Directions for this task — The required output is the exact run of lines below that opens at the line with "Calculations on cubic" and closes at the line with "With PBEsol, we obtain for MoPt2Si3".

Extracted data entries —
○ ○ ○ ○ ○

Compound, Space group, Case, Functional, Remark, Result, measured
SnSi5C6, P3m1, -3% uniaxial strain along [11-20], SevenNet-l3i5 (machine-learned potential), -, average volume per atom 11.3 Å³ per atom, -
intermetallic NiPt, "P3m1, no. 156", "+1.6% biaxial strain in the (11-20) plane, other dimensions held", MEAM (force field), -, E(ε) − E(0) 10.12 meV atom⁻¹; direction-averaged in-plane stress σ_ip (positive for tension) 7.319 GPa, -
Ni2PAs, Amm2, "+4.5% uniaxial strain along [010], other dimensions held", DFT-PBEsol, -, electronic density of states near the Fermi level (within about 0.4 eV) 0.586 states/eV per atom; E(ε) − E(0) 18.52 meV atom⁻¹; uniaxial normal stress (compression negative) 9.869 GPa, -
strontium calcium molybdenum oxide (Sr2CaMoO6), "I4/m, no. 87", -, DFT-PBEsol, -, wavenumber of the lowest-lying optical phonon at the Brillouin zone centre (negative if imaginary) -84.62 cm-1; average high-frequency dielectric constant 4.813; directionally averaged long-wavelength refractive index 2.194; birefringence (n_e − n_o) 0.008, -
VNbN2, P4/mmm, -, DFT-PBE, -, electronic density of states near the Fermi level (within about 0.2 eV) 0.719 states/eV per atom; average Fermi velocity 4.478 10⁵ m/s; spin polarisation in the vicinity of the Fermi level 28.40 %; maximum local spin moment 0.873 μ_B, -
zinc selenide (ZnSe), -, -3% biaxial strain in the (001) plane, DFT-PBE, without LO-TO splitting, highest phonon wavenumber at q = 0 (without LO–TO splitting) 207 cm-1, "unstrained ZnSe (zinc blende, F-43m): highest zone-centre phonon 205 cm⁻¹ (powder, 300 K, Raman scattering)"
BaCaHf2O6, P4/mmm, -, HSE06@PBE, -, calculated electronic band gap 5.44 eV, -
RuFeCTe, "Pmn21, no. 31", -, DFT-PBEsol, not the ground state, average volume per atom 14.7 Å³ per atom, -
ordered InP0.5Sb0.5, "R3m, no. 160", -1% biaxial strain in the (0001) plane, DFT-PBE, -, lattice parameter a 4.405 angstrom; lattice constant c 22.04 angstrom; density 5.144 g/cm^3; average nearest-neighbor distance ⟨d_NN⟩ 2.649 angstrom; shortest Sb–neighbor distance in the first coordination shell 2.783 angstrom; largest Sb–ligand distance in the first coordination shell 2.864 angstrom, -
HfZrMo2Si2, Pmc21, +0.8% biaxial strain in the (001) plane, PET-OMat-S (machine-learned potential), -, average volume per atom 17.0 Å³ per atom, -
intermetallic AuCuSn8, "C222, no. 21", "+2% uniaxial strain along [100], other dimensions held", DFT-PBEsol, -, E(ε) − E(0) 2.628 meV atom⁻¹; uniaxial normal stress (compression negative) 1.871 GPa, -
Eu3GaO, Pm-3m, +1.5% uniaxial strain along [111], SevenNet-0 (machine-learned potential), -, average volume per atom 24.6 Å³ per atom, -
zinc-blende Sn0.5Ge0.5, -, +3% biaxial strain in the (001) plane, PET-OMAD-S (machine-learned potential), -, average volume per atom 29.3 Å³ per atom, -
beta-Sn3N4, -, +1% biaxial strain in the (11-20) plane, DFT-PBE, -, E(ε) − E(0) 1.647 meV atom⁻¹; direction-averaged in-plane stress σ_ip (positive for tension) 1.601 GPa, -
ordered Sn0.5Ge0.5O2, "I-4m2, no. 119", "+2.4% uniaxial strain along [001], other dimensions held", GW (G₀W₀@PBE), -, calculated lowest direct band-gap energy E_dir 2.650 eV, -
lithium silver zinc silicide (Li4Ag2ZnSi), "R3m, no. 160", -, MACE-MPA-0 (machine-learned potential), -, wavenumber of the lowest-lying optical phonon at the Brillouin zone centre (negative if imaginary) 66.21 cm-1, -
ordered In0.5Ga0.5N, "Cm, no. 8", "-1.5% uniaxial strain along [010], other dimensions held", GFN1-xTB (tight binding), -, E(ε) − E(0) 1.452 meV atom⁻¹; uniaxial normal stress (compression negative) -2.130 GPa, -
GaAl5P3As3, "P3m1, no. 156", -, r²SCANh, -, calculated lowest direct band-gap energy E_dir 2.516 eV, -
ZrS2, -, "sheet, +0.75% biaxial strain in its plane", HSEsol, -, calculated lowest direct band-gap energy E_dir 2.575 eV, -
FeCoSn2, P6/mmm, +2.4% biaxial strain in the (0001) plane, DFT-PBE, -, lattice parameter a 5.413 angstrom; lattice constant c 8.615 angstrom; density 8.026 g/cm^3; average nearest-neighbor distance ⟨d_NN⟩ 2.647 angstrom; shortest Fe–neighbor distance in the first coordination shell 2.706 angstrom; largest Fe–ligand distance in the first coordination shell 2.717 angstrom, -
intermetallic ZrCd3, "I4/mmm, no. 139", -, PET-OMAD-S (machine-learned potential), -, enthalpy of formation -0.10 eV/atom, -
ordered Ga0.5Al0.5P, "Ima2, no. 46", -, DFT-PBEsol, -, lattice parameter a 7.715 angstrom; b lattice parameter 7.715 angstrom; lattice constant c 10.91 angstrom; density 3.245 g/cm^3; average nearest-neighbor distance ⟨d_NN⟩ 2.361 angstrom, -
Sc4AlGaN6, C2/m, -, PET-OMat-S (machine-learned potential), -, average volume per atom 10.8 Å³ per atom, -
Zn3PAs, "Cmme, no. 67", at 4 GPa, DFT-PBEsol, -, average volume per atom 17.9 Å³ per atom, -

○ ○ ○ ○ ○

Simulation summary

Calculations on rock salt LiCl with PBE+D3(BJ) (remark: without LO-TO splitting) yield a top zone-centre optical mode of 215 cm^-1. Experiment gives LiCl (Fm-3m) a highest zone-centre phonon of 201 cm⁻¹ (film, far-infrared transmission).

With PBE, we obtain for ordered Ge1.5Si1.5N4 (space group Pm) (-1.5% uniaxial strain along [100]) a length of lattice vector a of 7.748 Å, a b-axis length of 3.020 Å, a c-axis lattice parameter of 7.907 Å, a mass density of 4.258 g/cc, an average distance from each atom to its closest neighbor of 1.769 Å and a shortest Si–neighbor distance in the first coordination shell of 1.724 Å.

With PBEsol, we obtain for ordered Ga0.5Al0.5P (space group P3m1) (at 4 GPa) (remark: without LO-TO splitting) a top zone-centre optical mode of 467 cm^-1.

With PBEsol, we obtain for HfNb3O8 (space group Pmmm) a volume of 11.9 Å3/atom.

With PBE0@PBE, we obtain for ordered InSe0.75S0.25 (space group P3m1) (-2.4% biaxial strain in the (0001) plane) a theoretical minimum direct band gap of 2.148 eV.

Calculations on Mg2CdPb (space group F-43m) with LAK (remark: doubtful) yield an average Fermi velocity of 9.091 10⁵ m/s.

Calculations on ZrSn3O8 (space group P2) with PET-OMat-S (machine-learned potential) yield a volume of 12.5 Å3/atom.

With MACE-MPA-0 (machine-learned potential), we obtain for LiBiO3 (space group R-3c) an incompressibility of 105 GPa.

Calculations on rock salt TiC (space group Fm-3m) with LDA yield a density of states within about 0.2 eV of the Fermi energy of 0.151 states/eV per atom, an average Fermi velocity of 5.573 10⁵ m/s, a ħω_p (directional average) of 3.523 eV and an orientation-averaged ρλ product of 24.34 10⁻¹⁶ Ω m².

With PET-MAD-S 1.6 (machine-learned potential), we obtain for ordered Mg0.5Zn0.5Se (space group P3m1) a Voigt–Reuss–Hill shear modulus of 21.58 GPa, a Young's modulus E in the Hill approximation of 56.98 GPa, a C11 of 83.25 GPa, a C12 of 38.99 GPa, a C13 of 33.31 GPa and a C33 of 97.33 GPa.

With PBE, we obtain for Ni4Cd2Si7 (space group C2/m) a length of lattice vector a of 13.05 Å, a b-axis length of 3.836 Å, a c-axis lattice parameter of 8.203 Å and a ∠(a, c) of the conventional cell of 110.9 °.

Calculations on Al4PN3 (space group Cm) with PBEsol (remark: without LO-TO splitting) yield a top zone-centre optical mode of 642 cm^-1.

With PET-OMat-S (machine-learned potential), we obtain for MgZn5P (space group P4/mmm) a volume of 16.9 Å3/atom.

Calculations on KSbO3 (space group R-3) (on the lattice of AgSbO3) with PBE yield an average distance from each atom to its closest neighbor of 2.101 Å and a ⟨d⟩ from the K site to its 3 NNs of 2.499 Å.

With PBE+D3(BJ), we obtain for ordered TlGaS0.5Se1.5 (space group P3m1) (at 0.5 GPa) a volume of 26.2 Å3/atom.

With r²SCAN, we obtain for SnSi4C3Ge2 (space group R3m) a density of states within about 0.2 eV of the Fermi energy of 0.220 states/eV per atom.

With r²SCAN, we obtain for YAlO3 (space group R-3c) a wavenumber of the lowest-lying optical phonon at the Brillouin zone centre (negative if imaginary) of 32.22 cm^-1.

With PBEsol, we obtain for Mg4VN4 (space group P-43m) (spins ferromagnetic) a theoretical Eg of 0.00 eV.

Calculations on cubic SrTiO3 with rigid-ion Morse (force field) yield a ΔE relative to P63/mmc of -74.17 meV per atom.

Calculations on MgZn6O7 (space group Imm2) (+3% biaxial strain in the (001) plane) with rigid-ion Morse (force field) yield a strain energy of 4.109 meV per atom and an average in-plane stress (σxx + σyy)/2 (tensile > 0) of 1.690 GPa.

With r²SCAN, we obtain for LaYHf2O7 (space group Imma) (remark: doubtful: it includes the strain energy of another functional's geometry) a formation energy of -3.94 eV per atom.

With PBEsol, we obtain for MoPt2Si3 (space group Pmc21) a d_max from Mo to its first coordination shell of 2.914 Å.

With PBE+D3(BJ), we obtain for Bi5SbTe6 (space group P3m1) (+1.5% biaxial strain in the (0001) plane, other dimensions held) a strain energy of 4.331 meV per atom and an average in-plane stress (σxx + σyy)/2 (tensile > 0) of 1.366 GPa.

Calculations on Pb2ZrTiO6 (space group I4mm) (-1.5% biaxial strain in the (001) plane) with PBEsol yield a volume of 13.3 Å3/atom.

○ ○ ○ ○ ○

Solution for this task —
Calculations on cubic SrTiO3 with rigid-ion Morse (force field) yield a ΔE relative to P63/mmc of -74.17 meV per atom.

Calculations on MgZn6O7 (space group Imm2) (+3% biaxial strain in the (001) plane) with rigid-ion Morse (force field) yield a strain energy of 4.109 meV per atom and an average in-plane stress (σxx + σyy)/2 (tensile > 0) of 1.690 GPa.

With r²SCAN, we obtain for LaYHf2O7 (space group Imma) (remark: doubtful: it includes the strain energy of another functional's geometry) a formation energy of -3.94 eV per atom.

With PBEsol, we obtain for MoPt2Si3 (space group Pmc21) a d_max from Mo to its first coordination shell of 2.914 Å.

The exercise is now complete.